I am new to Apache Spark and am trying to write some rows into a Delta Table (locally currently, eventually into ADLSgen2) using the dotnet\spark package. I'm using the following approach, similar to this question, notably the .Format("delta")
call:
using Microsoft.Spark.Sql;
using Microsoft.Spark.Sql.Types;
public static async Task WriteToDelta()
{
SparkSession spark = SparkSession.Builder().AppName("DeltaTableWrite").GetOrCreate();
// Create a schema for the data
StructType schema = new StructType(new[]
{
new StructField("id", new IntegerType()),
new StructField("name", new StringType()),
new StructField("age", new IntegerType())
});
// Create a DataFrame with sample data
DataFrame df = spark.CreateDataFrame(new[]
{
new GenericRow(new object[]
{1, "John Smith", 40}),
new GenericRow(new object[]
{2, "Jane Doe", 20}),
new GenericRow(new object[]
{3, "Bob Smith", 30})
}, schema);
// Write the DataFrame as a Delta table to blob storage
df.Write()
.Format("delta")
.Option("mergeSchema", "true")
.Mode(SaveMode.Overwrite)
.Save(@"C:\source\path\to\table");
}
However, when I run this I get the Failed to find data source: delta.

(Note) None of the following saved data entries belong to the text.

Within r2SCAN with HSE06 band edges, the V_{Mo} defect in Al2 Mo1 O6 [P4₂/mnm] (in the growth that favours it most) is found to have a formation energy E_f of the defect with charge -6 for a Fermi level at the top of the valence band of 23.01 eV. Within r2SCAN+rVV10 with HSE06 band edges, the O_{Cl} defect in Cl3 I1 [P2₁/c] (site 4e at 0.25 0.75 0.3, in equilibrium with the phases into which the crystal would decompose) is found to have a formation energy E_f of the defect with charge +1 for a Fermi level at the top of the valence band of 1.30 eV, a formation energy E_f of the defect with charge 0 for a Fermi level at the top of the valence band of 1.79 eV and a formation energy E_f of the defect with charge -1 for a Fermi level at the top of the valence band of 3.37 eV.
rev-vdW-DF2 run on Rh₃CoAs₄P₄ (P1) finished: harmonic mean of the directional hole effective masses = 0.230 m0
HSE run on PbLa₄AsTe₂ (P2/m) (remark: doubtful: it includes the strain energy of another functional's geometry) finished: heat of formation = -1.62 eV per atom
r²SCAN run on RuSrO₃ (P6₃/mmc) finished: heat of formation = -2.02 eV per atom
BLYP run on CoRu₃WTi₃ (P4mm) (remark: doubtful: the run may have ended in a false, metastable or unconverged electronic or spin state) finished: net magnetization = 0.00 μB/atom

Simulation summary

FeInBr3 in Pnma / r²SCAN+U+rVV10 / average volume per atom 27.4 Å³ per atom
Ba2 Cs1 F9 Li2 Mg1 in P6<sub>3</sub>/mmc, species: F2 / r2SCAN / F<sub>2</sub> release energy 11.58 eV per molecule / mass loss as F<sub>2</sub> in the first decomposition step 2.3 %
Li1 N2 Nb1 in Fdd2 / r2SCAN / net magnetization 0.00 μ_B/atom
Be7P2N8 in F-43m / PBE / average volume per atom 7.4 Å³ per atom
Calculated properties

Crystal & Space group & Case & Theory & Rate at which polar phonons scatter electrons in the pure crystal at 900 K [per ps] & Seebeck coefficient with 10¹⁹ electrons per cm³ at 900 K by AMSET [μV/K] \\
\hline
HgAsP & Pna2₁ & temperature: 900, bands: hse06, carriers: electrons, doping: 19 & AMSET without the carriers' screening of phonons (r2SCAN's bands fitted to HSE06's, with spin-orbit coupling) & 81.6 & -319 \\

compound & system & functional & remark & minimum Hirshfeld atomic spin population ρ_s(Cl) & maximum Hirshfeld spin population on a single Cl atom \\
\hline
gaseous Ge(CH2SiMe3)Cl3⁺ & doublet, cation of: trichloro(trimethylsilylmethyl)germane & ωB97X-D3(BJ) & - & 0.00 & 0.01 \\
gaseous NFCl2⁻ & doublet, in loosely held pieces, anion of: dichlorofluoroamine & ωB97X-D3(BJ) & - & 0.10 & 0.12 \\
gaseous Ta(NEt)Cl3⁻ & doublet, anion of: trichloro(ethylimido)tantalum & ωB97X-D3(BJ) & - & 0.02 & 0.08 \\
gaseous WFCl4 & name: tetrachlorofluorotungsten & ωB97X-D3(BJ) & - & 0.05 & 0.09 \\
gaseous [(ZnCl2)2]⁺ & doublet, cation of: zinc dichloride dimer & ωB97X-D3(BJ) & - & 0.00 & 0.96 \\
gaseous As(SiMe3)Cl2⁻ & doublet, anion of: dichloro(trimethylsilyl)arsine & ωB97X-D3(BJ) & - & 0.07 & 0.08 \\
gaseous Mo(iPr)Cl5⁻ & doublet, anion of: pentachloro(isopropyl)molybdenum & ωB97X-D3(BJ) & - & 0.00 & 0.06 \\
gaseous WOCl4(AsH3)⁺ & doublet, in loosely held pieces, cation of: (arsine)tetrachlorooxotungsten & ωB97X-D3(BJ) & DFT may falsely share the charge between the ion's pieces & 0.01 & 0.23 \\
gaseous MoHCl4 & name: tetrachlorohydridomolybdenum & ωB97X-D3(BJ) & - & 0.06 & 0.07 \\
gaseous Nb(NtBu)Cl3⁺ & doublet, cation of: (tert-butylimido)trichloroniobium & ωB97X-D3(BJ) & - & 0.02 & 0.08 \\
gaseous Nb(SiH3)Cl4⁻ & doublet, anion of: tetrachloro(silyl)niobium & ωB97X-D3(BJ) & - & 0.01 & 0.08 \\
gaseous Zr(CF3)Cl3⁻ & doublet, anion of: trichloro(trifluoromethyl)zirconium & ωB97X-D3(BJ) & - & 0.03 & 0.04 \\
gaseous TaMeCl4⁻ & doublet, anion of: tetrachloro(methyl)tantalum & ωB97X-D3(BJ) & - & 0.00 & 0.07 \\
gaseous WFCl5⁺ & doublet, cation of: pentachlorofluorotungsten & ωB97X-D3(BJ) & - & 0.00 & 0.50 \\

Formula & Space group & Functional & Density of states N(E) averaged over approximately EF ± 0.4 eV [states/eV per atom] \\
\hline
Hf2TaAlC3 & #160 & r2SCAN & 0.322 \\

Please find packages at http://spark.apache.org/third-party-projects.html
error, which I understand to mean that I have to install the delta-sharing package. In their README though, there is no mention of support for C#/.NET, and I'm not sure how to install/add the package as part of the Apache Spark Connector. Is this something I'm installing for Java using Maven? Can someone highlight how to achieve this?